Partly this is because they focus on the thing they wish to dissolve. By targeting the way individuals identify, you’re necessarily drawing attention to it. It’s hard to get “beyond” something you’re constantly scrutinizing and policing.

And partly I’m so struck by the way Paris’s and Hannon’s analyses sideline any discussion of the mistreatment of gay people. The most painful parts of our shared experience are mostly invisible in their accounts. (If Hannon mentions anti-gay attitudes or actions at all I missed it. Paris does mention stigma, mistreatment at church, and discrimination, though quite briefly. She clearly thinks those things are wrong, which is refreshing…) If we can’t just bluntly say “because I’m gay,” a lot of those painful experiences become much harder to speak about. If you can’t call yourself “gay” it’s harder to describe or explain why you’re confused, scared, unwelcome, or stigmatized; even why you’ve been targeted for harassment, discrimination, violence, or rejection. And “Don’t call yourself gay”–which, frankly, is what 95% if not 100% of the practical recommendations of Paris and Hannon boil down to–helps to separate us from people with whom we might otherwise find solidarity. It encourages Christians who are same-sex attracted to view “gay people” as other, rather than as brothers to whom we have a special connection and responsibility. It encourages us to view our own positive experiences in gay communities, when we’ve had them, as something we need to completely reject rather than seeking ways to baptize what is good in those communities.

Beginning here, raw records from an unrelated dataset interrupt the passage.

Within DFT (r2SCAN), diffusion of B-site Ca via B vacancies in BN (F-43m) (zinc-blende, charge state -4) is found to have a migration barrier for 3D percolation of 4.05 eV.

Cl interstitial migration in GaSb (zinc-blende, charge state -1) was studied in RPA+ on r2SCAN's orbitals (remark: not checked against measurements), where its migration energy Em for 3D transport equals 1.09 eV.

Ar migration by the interstitial mechanism in ZnSe (zinc-blende, charge 0) was studied in hybrid DFT (HSE06) (remark: this method missed its lab check), where its migration energy Em for 3D transport equals 0.54 eV.

Nb migration by the vacancy mechanism in TiC (Fm-3m) (rock-salt, on Ti's site, paired with a vacancy of Ti) was studied in DFT (r2SCAN) (remark: The search reached its limit of time before it had tried every likely hop, so a lower path is likelier than usual; The C atoms round a vacancy of Ti can bond to each other in many ways, of which a search meets only some), where its migration barrier for 3D percolation equals 7.14 eV and its highest TS energy among impurity hops equals 6.58 eV.

Cl interstitial migration in AsGa (F-43m) (zinc-blende, charge state +1) was studied in DFT (r2SCAN), where its migration barrier for 3D percolation equals 1.20 eV.

Sb interstitial migration in In2O3 (bixbyite, charge state +5) was studied in DFT (r2SCAN) (remark: In r2SCAN a form with the displaced host atom further from the guest, or the host further rearranged, lies up to 1.4 eV below the lowest compact form; this method missed its lab check), where its migration energy Em for 3D transport equals 1.81 eV.

Sb interstitial migration in CSi (F-43m) (3C, charge state +3) was studied in DFT (r2SCAN) (remark: r2SCAN's barrier changed by -0.59 eV from the smaller supercell to the larger, so it may not be converged in the cell's size; In r2SCAN a form with the displaced host atom further from the guest, or the host further rearranged, lies up to 0.5 eV below the lowest compact form), where its migration barrier for 3D percolation equals 3.45 eV.

Fe interstitial migration in O2Ti (P4_2/mnm) (rutile, charge state +3, unpaired electrons: 3) was studied in DFT (r2SCAN) (remark: The test that the top is a first-order saddle didn't settle; If the spin changes on the way, to 5 unpaired electrons, the barrier in r2SCAN could be as low as 0.20 eV; In HSE06 the form with 5 unpaired electrons is 0.30 eV lower, and its own barrier is 0.24 eV), where its [0 0 1] migration barrier equals 0.79 eV and its upper bound on the 3D migration barrier equals 1.86 eV.

B interstitial migration in GeO2 (α-quartz, charge state +3) was studied in hybrid DFT (HSE06) (remark: r2SCAN's barrier changed by +0.32 eV from the smaller supercell to the larger, so it may not be converged in the cell's size; r2SCAN's value in the smaller cell, where this and the later corrections are taken, differs from the larger cell's by 0.32 eV; this method missed its lab check), where its [0 0 1] migration barrier equals 0.83 eV.

Cl interstitial migration in O4SiZr (zircon-type, charge state -1) was studied in DFT (r2SCAN) (remark: In r2SCAN a form with the displaced host atom further from the guest, or the host further rearranged, lies up to 0.5 eV below the lowest compact form; this method missed its lab check), where its [0 0 1] migration barrier equals 0.06 eV.

Within HSE06 on a learned potential's paths, F migration by the interstitial mechanism in Sr5(PO4)3F (P63/m) (charge: -1, path: the easiest) is found to have a diffusion energy barrier of 0.01 eV.

Within hybrid DFT (HSE06), In interstitial migration in AsB (F-43m) (zinc-blende, charge state +1) (remark: In r2SCAN another form that isn't compact lies up to 0.4 eV below the one that the barrier counts from) is found to have a migration energy along at least the [1 0 0] direction of 2.49 eV.

Be interstitial migration in HfO2 (monoclinic, charge state +2) was studied in RPA+ on r2SCAN's orbitals (remark: this method missed its lab check), where its [0 0 1] migration barrier equals 0.64 eV.

N interstitial migration in Al5O12Y3 (garnet, charge state -1) was studied in RPA+ on HSE06's orbitals (remark: this method missed its lab check), where its [1 1 -1] migration barrier equals 0.98 eV.

Within DFT (r2SCAN), Br interstitial migration in Ge (diamond-cubic, charge state +1) (remark: not checked against measurements) is found to have a migration energy Em for 3D transport of 1.66 eV.

Within hybrid DFT (HSE06), Ag interstitial migration in N4Si3 (P6_3/m) (β-phase, charge state +1) is found to have a [0 0 1] migration barrier of 0.07 eV.

Within DFT (r2SCAN), Zr migration by the interstitial mechanism in HfSiO4 (I41/amd) (zircon-type, charge +4) is found to have a [0 0 1] migration barrier of 1.39 eV and an upper bound on the 3D migration barrier of 2.21 eV.

La interstitial migration in TeZn (zinc-blende, charge state +3) was studied in DFT (r2SCAN) (remark: The r2SCAN search in the smaller supercell gave a path whose top lies 0.3 eV above this path's highest saddle in that same cell; this method missed its lab check), where its migration energy Em for 3D transport equals 0.65 eV.

Au migration by the interstitial mechanism in LaAlO3 (R-3c) (rhombohedral, charge +3) was studied in hybrid DFT (HSE06), where its migration barrier for 3D percolation equals 3.05 eV.

In interstitial migration in O3Y2 (Ia-3) (bixbyite, charge state +1) was studied in DFT (r2SCAN), where its migration barrier for 3D percolation equals 1.04 eV.

Within DFT (r2SCAN), Ca migration by the interstitial mechanism in Si (Fd-3m) (diamond-cubic, charge +2) is found to have a migration barrier for 3D percolation of 1.60 eV.

N interstitial migration in O2Zr (tetragonal, charge state +3) was studied in RPA+ on HSE06's orbitals (remark: The lowest form's or the saddle's largest moves, in the smaller cell and then in HSE06, add up to over 0.8 Å, so HSE06's value is less sure; In earlier runs, with structures that HSE06 relaxed itself, its barrier was 1.01 eV, so r2SCAN's may not suit this or the later methods; this method missed its lab check), where its migration energy Em for 3D transport equals 0.96 eV.

Ag interstitial migration in AlN (P6_3mc) (wurtzite, charge state +1) was studied in DFT (r2SCAN), where its energy barrier for migration within the (0 0 1) plane equals 0.91 eV and its upper bound on the 3D migration barrier equals 1.78 eV.

Within DFT (r2SCAN), K migration by the interstitial mechanism in SiGe (F-43m) (ordered zinc-blende, charge +1) is found to have a migration barrier for 3D percolation of 1.46 eV.

Within RPA+ on r2SCAN's orbitals, N interstitial migration in InP (zinc-blende, charge state +1, unpaired electrons: 2) (remark: If the spin changes on the way, to 0 unpaired electrons, the barrier in r2SCAN could be as low as 1.08 eV; If the spin changes on the way, to 0 unpaired electrons, the barrier in HSE06 could be as low as 1.18 eV; r2SCAN's gap at that k-point is only 0.33 eV in one structure, and the RPA is unsure at small gaps) is found to have a migration energy Em for 3D transport of 1.64 eV.

Within HSE06 on a learned potential's paths, F vacancy migration in Al6B3FFe3NaO30Si6 (R3m) (ion charge: -1, path: the easiest) is found to have a diffusion energy barrier of 5.39 eV.

Pd migration by the vacancy mechanism in CoSi2 (Fm-3m) (fluorite-type, on Co's site, paired with a vacancy of Co) was studied in DFT (r2SCAN), where its migration barrier for 3D percolation equals 2.61 eV and its highest TS energy among impurity hops equals 2.61 eV.

Fe interstitial migration in O3Sc2 (bixbyite, charge state +3, unpaired electrons: 5) was studied in RPA+ on r2SCAN's orbitals (remark: this method missed its lab check), where its migration energy Em for 3D transport equals 1.66 eV.

Within r2SCAN on a learned potential's paths, Al vacancy migration in AlY (Cmcm) (path: the easiest) is found to have a diffusion energy barrier of 0.51 eV.

Within hybrid DFT (HSE06), Si interstitial migration in S2W (P6_3/mmc) (bulk 2H, charge state 0) is found to have an energy barrier for migration within the (0 0 1) plane of 0.67 eV.

S vacancy migration in MgS (rock-salt, charge state +2) was studied in RPA+ on r2SCAN's orbitals (remark: not checked against measurements), where its E_mig for a single NN jump of 3.68 Å equals 1.85 eV.

Mn interstitial migration in ordered In0.5Ga0.5As (ordered zinc-blende, charge state +2, unpaired electrons: 5) was studied in hybrid DFT (HSE06), where its (0 0 1) in-plane migration barrier equals 0.79 eV.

| formula | case | theory | manganese–hydrogen distance (centre to ligand) [Å] | hydrogen–manganese–hydrogen angle [degrees] |
|---|---|---|---|---|
| gaseous MnH2 | name: manganese dihydride | ωB97X-D3(BJ) | 1.697 | 180 |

But also, as regards the specific subject of this post, we can note that the abuse suffered by gay people reinforces gay identity. If you share terrible experiences with someone, of course you will often feel deepened solidarity with them. If some aspect of your identity comes under intense, painful pressure, of course that aspect of your identity will be more important to you. And if gay people are a stigmatized class, everyone in the society ends up scrutinizing their desires to see if they might be a part of that class; any desire which deviates even slightly from what’s considered “enough” or “the right kind” of attraction to the same sex becomes a source of fear and shame. What we fear in our own psyches, what we’re ashamed of, and especially what we’re ashamed to offer to God, often grows bigger in the rich soil of our anxiety.

So if we want to move “beyond sexual identity,” here are three things we need to do:

First, give people safety and shelter from anti-gay attitudes. Remove the brutal pressure under which gay identity in our culture is formed.

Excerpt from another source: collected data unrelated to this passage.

compound & space group & system & theory & remark & result \\
\hline
calcite-type AlBO$_3$ & - & temperature: 300, grain: 20, mass of: Al, mass: 58.9 & Boltzmann equation in r²SCAN, with Al's mass set to 58.9 & - & r2SCAN Boltzmann-transport lattice thermal conductivity κ$_{lat}$ at 300 K, averaged over x, y and z, with the mass of one element artificially changed 27.12 W/mK; largest eigenvalue of κ$_{lat}$ (r2SCAN, phonon BTE, T = 300 K, one element's mass altered) 27.50 W/mK; minimum over directions of the lattice thermal conductivity κ$_l$ at 300 K from r2SCAN Boltzmann transport with mass substitution on one element 26.35 W/mK; κ$_{lat}$ anisotropy ratio (max/min) at 300 K from the r2SCAN phonon BTE with mass substitution on a single element 1.04; direction-averaged κ$_L$ at 300 K without isotope scattering (r2SCAN phonon BTE, modified atomic mass for one element) 27.39 W/mK; average phonon linewidth-to-frequency ratio at 300 K from the r2SCAN Boltzmann transport equation with the mass of one element modified 0.82 % \\
LiAlSe2 & P-4m2 & temperature: 300, mass of: Li, mass: 24.3 & Boltzmann equation in r²SCAN+rVV10, with Li's mass set to 24.3 & - & r2SCAN Boltzmann-transport lattice thermal conductivity κ$_{lat}$ at 300 K, averaged over x, y and z, with the mass of one element artificially changed 15.32 W/mK; largest eigenvalue of κ$_{lat}$ (r2SCAN, phonon BTE, T = 300 K, one element's mass altered) 18.91 W/mK; minimum over directions of the lattice thermal conductivity κ$_l$ at 300 K from r2SCAN Boltzmann transport with mass substitution on one element 8.13 W/mK; κ$_{lat}$ anisotropy ratio (max/min) at 300 K from the r2SCAN phonon BTE with mass substitution on a single element 2.33; direction-averaged κ$_L$ at 300 K without isotope scattering (r2SCAN phonon BTE, modified atomic mass for one element) 16.22 W/mK; average phonon linewidth-to-frequency ratio at 300 K from the r2SCAN Boltzmann transport equation with the mass of one element modified 0.80 % \\
LiInSi & F-43m & temperature: 300, mass of: Li, mass: 1.0 & Boltzmann equation in r²SCAN+rVV10, with Li's mass set to 1 & - & r2SCAN Boltzmann-transport lattice thermal conductivity κ$_{lat}$ at 300 K, averaged over x, y and z, with the mass of one element artificially changed 32.95 W/mK; largest eigenvalue of κ$_{lat}$ (r2SCAN, phonon BTE, T = 300 K, one element's mass altered) 32.95 W/mK; minimum over directions of the lattice thermal conductivity κ$_l$ at 300 K from r2SCAN Boltzmann transport with mass substitution on one element 32.95 W/mK; κ$_{lat}$ anisotropy ratio (max/min) at 300 K from the r2SCAN phonon BTE with mass substitution on a single element 1.00; direction-averaged κ$_L$ at 300 K without isotope scattering (r2SCAN phonon BTE, modified atomic mass for one element) 33.83 W/mK; average phonon linewidth-to-frequency ratio at 300 K from the r2SCAN Boltzmann transport equation with the mass of one element modified 0.76 % \\
tetragonal Co$_4$CuGe$_5$Nb$_3$Ti$_2$ & I$\bar{4}$m2, #119 & temperature: 300, mass of: Ti, mass: 92.9 & Boltzmann equation in r²SCAN, with Ti's mass set to 92.9 & - & r2SCAN Boltzmann-transport lattice thermal conductivity κ$_{lat}$ at 300 K, averaged over x, y and z, with the mass of one element artificially changed 17.48 W/mK; largest eigenvalue of κ$_{lat}$ (r2SCAN, phonon BTE, T = 300 K, one element's mass altered) 20.19 W/mK; minimum over directions of the lattice thermal conductivity κ$_l$ at 300 K from r2SCAN Boltzmann transport with mass substitution on one element 12.06 W/mK; κ$_{lat}$ anisotropy ratio (max/min) at 300 K from the r2SCAN phonon BTE with mass substitution on a single element 1.67; direction-averaged κ$_L$ at 300 K without isotope scattering (r2SCAN phonon BTE, modified atomic mass for one element) 19.01 W/mK; average phonon linewidth-to-frequency ratio at 300 K from the r2SCAN Boltzmann transport equation with the mass of one element modified 0.41 % \\
tetragonal As$_2$Cd$_2$Mg & I4$_1$/acd, #142 & temperature: 300, mass of: Mg, mass: 65.4 & Boltzmann equation in r²SCAN+rVV10, with Mg's mass set to 65.4 & - & r2SCAN Boltzmann-transport lattice thermal conductivity κ$_{lat}$ at 300 K, averaged over x, y and z, with the mass of one element artificially changed 0.87 W/mK; largest eigenvalue of κ$_{lat}$ (r2SCAN, phonon BTE, T = 300 K, one element's mass altered) 0.92 W/mK; minimum over directions of the lattice thermal conductivity κ$_l$ at 300 K from r2SCAN Boltzmann transport with mass substitution on one element 0.75 W/mK; κ$_{lat}$ anisotropy ratio (max/min) at 300 K from the r2SCAN phonon BTE with mass substitution on a single element 1.22; direction-averaged κ$_L$ at 300 K without isotope scattering (r2SCAN phonon BTE, modified atomic mass for one element) 0.87 W/mK; average phonon linewidth-to-frequency ratio at 300 K from the r2SCAN Boltzmann transport equation with the mass of one element modified 3.93 % \\
CoBO3 & R-3c & temperature: 300, mass of: Co, mass: 27.0 & Boltzmann equation in r²SCAN, with Co's mass set to 27 & - & r2SCAN Boltzmann-transport lattice thermal conductivity κ$_{lat}$ at 300 K, averaged over x, y and z, with the mass of one element artificially changed 79.64 W/mK; largest eigenvalue of κ$_{lat}$ (r2SCAN, phonon BTE, T = 300 K, one element's mass altered) 80.19 W/mK; minimum over directions of the lattice thermal conductivity κ$_l$ at 300 K from r2SCAN Boltzmann transport with mass substitution on one element 78.55 W/mK; κ$_{lat}$ anisotropy ratio (max/min) at 300 K from the r2SCAN phonon BTE with mass substitution on a single element 1.02; direction-averaged κ$_L$ at 300 K without isotope scattering (r2SCAN phonon BTE, modified atomic mass for one element) 81.38 W/mK; average phonon linewidth-to-frequency ratio at 300 K from the r2SCAN Boltzmann transport equation with the mass of one element modified 0.30 % \\
rhombohedral BeO$_3$Si & R$\bar{3}$c, #167 & temperature: 300, mass of: Be, mass: 4.0 & Boltzmann equation in r²SCAN, with Be's mass set to 4 & - & r2SCAN Boltzmann-transport lattice thermal conductivity κ$_{lat}$ at 300 K, averaged over x, y and z, with the mass of one element artificially changed 14.66 W/mK; largest eigenvalue of κ$_{lat}$ (r2SCAN, phonon BTE, T = 300 K, one element's mass altered) 17.24 W/mK; minimum over directions of the lattice thermal conductivity κ$_l$ at 300 K from r2SCAN Boltzmann transport with mass substitution on one element 13.38 W/mK; κ$_{lat}$ anisotropy ratio (max/min) at 300 K from the r2SCAN phonon BTE with mass substitution on a single element 1.29; direction-averaged κ$_L$ at 300 K without isotope scattering (r2SCAN phonon BTE, modified atomic mass for one element) 14.69 W/mK; average phonon linewidth-to-frequency ratio at 300 K from the r2SCAN Boltzmann transport equation with the mass of one element modified 6.72 % \\
hexagonal OV & P6$_3$/mmc, #194 & temperature: 300, mass of: O, mass: 79.0 & Boltzmann equation in r²SCAN, with O's mass set to 79 & without scattering by spins & r2SCAN Boltzmann-transport lattice thermal conductivity κ$_{lat}$ at 300 K, averaged over x, y and z, with the mass of one element artificially changed 36.75 W/mK; largest eigenvalue of κ$_{lat}$ (r2SCAN, phonon BTE, T = 300 K, one element's mass altered) 46.87 W/mK; minimum over directions of the lattice thermal conductivity κ$_l$ at 300 K from r2SCAN Boltzmann transport with mass substitution on one element 31.70 W/mK; κ$_{lat}$ anisotropy ratio (max/min) at 300 K from the r2SCAN phonon BTE with mass substitution on a single element 1.48; direction-averaged κ$_L$ at 300 K without isotope scattering (r2SCAN phonon BTE, modified atomic mass for one element) 37.00 W/mK; lattice thermal conductivity along the a axis at 300 K from the Boltzmann transport equation in r2SCAN with the atomic mass of one element changed 31.70 W/mK \\
α-CuGaO$_2$ & - & temperature: 300, mass of: Cu, mass: 7.0 & Boltzmann equation in r²SCAN, with Cu's mass set to 7 & - & r2SCAN Boltzmann-transport lattice thermal conductivity κ$_{lat}$ at 300 K, averaged over x, y and z, with the mass of one element artificially changed 33.62 W/mK; largest eigenvalue of κ$_{lat}$ (r2SCAN, phonon BTE, T = 300 K, one element's mass altered) 42.02 W/mK; minimum over directions of the lattice thermal conductivity κ$_l$ at 300 K from r2SCAN Boltzmann transport with mass substitution on one element 29.42 W/mK; κ$_{lat}$ anisotropy ratio (max/min) at 300 K from the r2SCAN phonon BTE with mass substitution on a single element 1.43; direction-averaged κ$_L$ at 300 K without isotope scattering (r2SCAN phonon BTE, modified atomic mass for one element) 34.02 W/mK; average phonon linewidth-to-frequency ratio at 300 K from the r2SCAN Boltzmann transport equation with the mass of one element modified 1.54 % \\
rhombohedral CuNi$_4$ScSn$_5$Ti$_4$ & R3m, #160 & temperature: 300, mass of: Sn, mass: 72.6 & Boltzmann equation in r²SCAN, with Sn's mass set to 72.6 & - & r2SCAN Boltzmann-transport lattice thermal conductivity κ$_{lat}$ at 300 K, averaged over x, y and z, with the mass of one element artificially changed 12.19 W/mK; largest eigenvalue of κ$_{lat}$ (r2SCAN, phonon BTE, T = 300 K, one element's mass altered) 12.91 W/mK; minimum over directions of the lattice thermal conductivity κ$_l$ at 300 K from r2SCAN Boltzmann transport with mass substitution on one element 10.76 W/mK; κ$_{lat}$ anisotropy ratio (max/min) at 300 K from the r2SCAN phonon BTE with mass substitution on a single element 1.20; direction-averaged κ$_L$ at 300 K without isotope scattering (r2SCAN phonon BTE, modified atomic mass for one element) 12.71 W/mK; average phonon linewidth-to-frequency ratio at 300 K from the r2SCAN Boltzmann transport equation with the mass of one element modified 0.53 % \\
tetragonal Be$_4$Se$_5$Zn & I$\bar{4}$m2, #119 & temperature: 300, grain: 20, mass of: Zn, mass: 9.0 & Boltzmann equation in r²SCAN, with Zn's mass set to 9 & - & r2SCAN Boltzmann-transport lattice thermal conductivity κ$_{lat}$ at 300 K, averaged over x, y and z, with the mass of one element artificially changed 54.18 W/mK; largest eigenvalue of κ$_{lat}$ (r2SCAN, phonon BTE, T = 300 K, one element's mass altered) 62.95 W/mK; minimum over directions of the lattice thermal conductivity κ$_l$ at 300 K from r2SCAN Boltzmann transport with mass substitution on one element 36.65 W/mK; κ$_{lat}$ anisotropy ratio (max/min) at 300 K from the r2SCAN phonon BTE with mass substitution on a single element 1.72; direction-averaged κ$_L$ at 300 K without isotope scattering (r2SCAN phonon BTE, modified atomic mass for one element) 89.12 W/mK; average phonon linewidth-to-frequency ratio at 300 K from the r2SCAN Boltzmann transport equation with the mass of one element modified 0.33 % \\
rhombohedral In$_6$O$_{12}$Te & R$\bar{3}$, #148 & temperature: 300, mass of: In, mass: 45.0 & Boltzmann equation in r²SCAN, with In's mass set to 45 & - & r2SCAN Boltzmann-transport lattice thermal conductivity κ$_{lat}$ at 300 K, averaged over x, y and z, with the mass of one element artificially changed 6.30 W/mK; largest eigenvalue of κ$_{lat}$ (r2SCAN, phonon BTE, T = 300 K, one element's mass altered) 7.47 W/mK; minimum over directions of the lattice thermal conductivity κ$_l$ at 300 K from r2SCAN Boltzmann transport with mass substitution on one element 5.72 W/mK; κ$_{lat}$ anisotropy ratio (max/min) at 300 K from the r2SCAN phonon BTE with mass substitution on a single element 1.31; direction-averaged κ$_L$ at 300 K without isotope scattering (r2SCAN phonon BTE, modified atomic mass for one element) 6.31 W/mK; average phonon linewidth-to-frequency ratio at 300 K from the r2SCAN Boltzmann transport equation with the mass of one element modified 2.30 % \\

Second, turn down the heat. Make this question of identity as uninflamed, as non-fraught, as possible. We should all care less about how other people identify, y’all. The less of a big deal it is, the easier it will be to move past.

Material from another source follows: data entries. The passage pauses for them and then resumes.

| Compound | Space group | Case | Theory | Strain energy E_s [meV per atom] | Axial stress under uniaxial loading (tensile positive) [GPa] |
|---|---|---|---|---|---|
| trigonal ScCuTe₂ | P3m1 | uniaxially strained by +2% along [112̄0], zero transverse strain | PET-OMat-S+D3(BJ) (machine-learned potential) | 2.952 | 1.861 |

First-principles data

| Crystal | Symmetry | lab value | Functional | Result |
|---|---|---|---|---|
| Sc2NiCuC | P4/mmm | - | r²SCAN | first-neighbor distance r(Ni–C) 1.81 Å; first-neighbor distance r(Sc–C) 2.26 Å; first-neighbor distance r(Sc–Cu) 2.89 Å |
| BaCu5P3 | Cmcm | - | r²SCAN | volume 15.6 Å3/atom |
| Ca3Pt4As4 | Pmmm | - | r²SCAN | wavelength of the reflectance dip 420 nm; reflectance at the dip 35 % |
| ThCr2Si2-type NdCo2Si2 | - | - | r²SCAN | DOS(E_F) 0.47 per eV per atom |
| Rh6Sn5B2 | P-62m | volume = 15.92 Å³/atom (diffraction) | r²SCAN | volume 16.2 Å3/atom |
| Zr2Ni3AuAl2 | P3m1 | - | r²SCAN | real part ε_1 of the complex permittivity for 633 nm light 13; imaginary part of the dielectric constant at a wavelength of 633 nm 14 |
| Y2Mg3Cu | P63/mmc | - | r²SCAN | V_zz at the Y nucleus 1.44 ×10²¹ V/m²; EFG asymmetry parameter η at the Y site 0.00; V_zz at the Mg nucleus 0.45 ×10²¹ V/m²; EFG asymmetry parameter η at the Mg site 0.23; abs(C_Q) for Mg 2.16 MHz; frequency of the uppermost Mg NQR line 0.642 MHz |
| La4Rh2Pd5 | P2/m | - | r²SCAN | first-neighbor distance r(Rh–Rh) 2.70 Å; first-neighbor distance r(Pd–Pd) 2.74 Å; first-neighbor distance r(Rh–Pd) 2.76 Å; first-neighbor distance r(La–Rh) 2.86 Å; first-neighbor distance r(La–Pd) 2.92 Å |
| carbon dioxide (CO2) | R-3c | - | r2SCAN+rVV10 | in-plane (ab) hole effective mass 9.0 mₑ; c-axis hole effective mass 7.9 mₑ |
| Ni2RhS4 | Imma | - | r²SCAN | elastic tensor component C11 154 GPa; elastic tensor component C12 69.5 GPa; elastic tensor component C13 57.3 GPa; elastic tensor component C22 166 GPa; elastic tensor component C23 58.6 GPa; elastic tensor component C33 167 GPa |
| Ti3MoZn2 | Cmmm | - | r²SCAN | DOS(E_F) 0.96 per eV per atom |
| Ag5SbS4 | Cmc21 | - | r²SCAN | E(VB) − E(VB−1) 0.03 eV |
| MgZnMnO4 | Imma | - | r2SCAN+U | elastic tensor component C11 330 GPa; elastic tensor component C12 81.8 GPa; elastic tensor component C13 122 GPa; elastic tensor component C22 261 GPa; elastic tensor component C23 139 GPa; elastic tensor component C33 244 GPa |
| CaCeInCl6 | P-31c | - | HSE06 | calculated band gap 4.39 eV |
| PtSe | P4_2/m | - | r²SCAN | E(VB) − E(VB−1) 0.00 eV |
| delafossite PdRhO2 | - | - | r²SCAN | average Bader volume of Pd 18.1 Å³; average Bader volume of Rh 11.4 Å³; average Bader volume of O 9.3 Å³ |
| elpasolite K2NaCrF6 | - | - | r2SCAN + SOC | Cr orbital magnetic moment (spin quantization axis along a) -0.025 μB |
| Ti5ZnSn3 | P6_3/mcm | - | r²SCAN | volume 18.0 Å3/atom |
| ZrNbCu2Ge4 | P4mm | - | r²SCAN | reflectivity (450 nm) 53 %; reflectivity (550 nm) 54 %; reflectivity (633 nm) 59 %; reflectivity (650 nm) 60 % |
| Ba2Ta2TeO10 | Pbca | - | r²SCAN | elastic tensor component C44 35.4 GPa; elastic tensor component C55 72.3 GPa; elastic tensor component C66 41.8 GPa |
| Cs6CdS4 | P6_3mc | - | r2SCAN+rVV10 | volume 37.5 Å3/atom |
| CH9Cl2N5 | P2_1/c | - | r2SCAN+rVV10 | energy above the ground-state hull 188 meV per atom; cohesive energy E_c 3.60 eV per atom; ρ_calc 1.63 g/cc |
| K5AmTaP4 | Cc | - | r2SCAN+rVV10 | magnetic moment 0.64 Bohr magnetons per atom |
| BaCaBiH | P4/nmm | - | r2SCAN+rVV10 | average QTAIM charge of Ba 1.38 e; average QTAIM charge of Ca 1.31 e; average QTAIM charge of Bi -1.95 e; average QTAIM charge of H -0.73 e |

And third, try out alternative frameworks for understanding the longings which we currently organize as “homosexuality” or “being gay” and “heterosexuality.”

There are many different kinds of homosexuality and heterosexuality–it would be better to talk of “homosexualities”–and we can unbundle some of the elements which we currently shove into the same box. For example, Ron Belgau has suggested St Aelred’s distinction between carnal and spiritual friendships as one more-Catholic way of talking about some of the longings and experiences which many of us now interpret as “being gay.” I think that framework speaks to a lot of people–it helps me make sense of some of my own lesbianism. Other alternative frameworks might include the language of vocation. The End of Sexual Identity makes this suggestion and obviously I think it’s a good one: organizing our longings and experiences under the structure of vocational discernment/acceptance. But I think we’re just at the beginning of offering these alternative languages to the language of sexual identity.

As we wait for the culture to shift, different people will find that different languages serve their vocation. I generally think people should use whichever identity-terms help them lead fruitful and God-centered lives: whatever helps them express the truth about their lives; whatever conveys solidarity with the groups to which they actually owe something, especially the marginalized groups; whatever helps them find community and models for their future. Both “gay” and “same-sex attracted” do this for different people. Disputed Mutability gives a good account of her own discernment that she needed to “forsake gay identity“; there are many reasons self-identifying as “gay” (or any other sexual-orientation term) would be wrong for a particular person or a particular season of life. Others will find that their vocations are best served by using terms like “gay” and “lesbian.”

In the future I fully intend to stand on my porch and shake my cane at all the young whippersnappers and their toaster-brides. “Oh, Miss Eve,” they’ll say (DC will still be pretty Southern in the future, apparently), “nobody says ‘gay’ anymore!”

“Well, what do they say?” I’ll ask.

Whether the answer helps people live out their God-given vocations, or hinders them, will depend in part on how Christians behave now.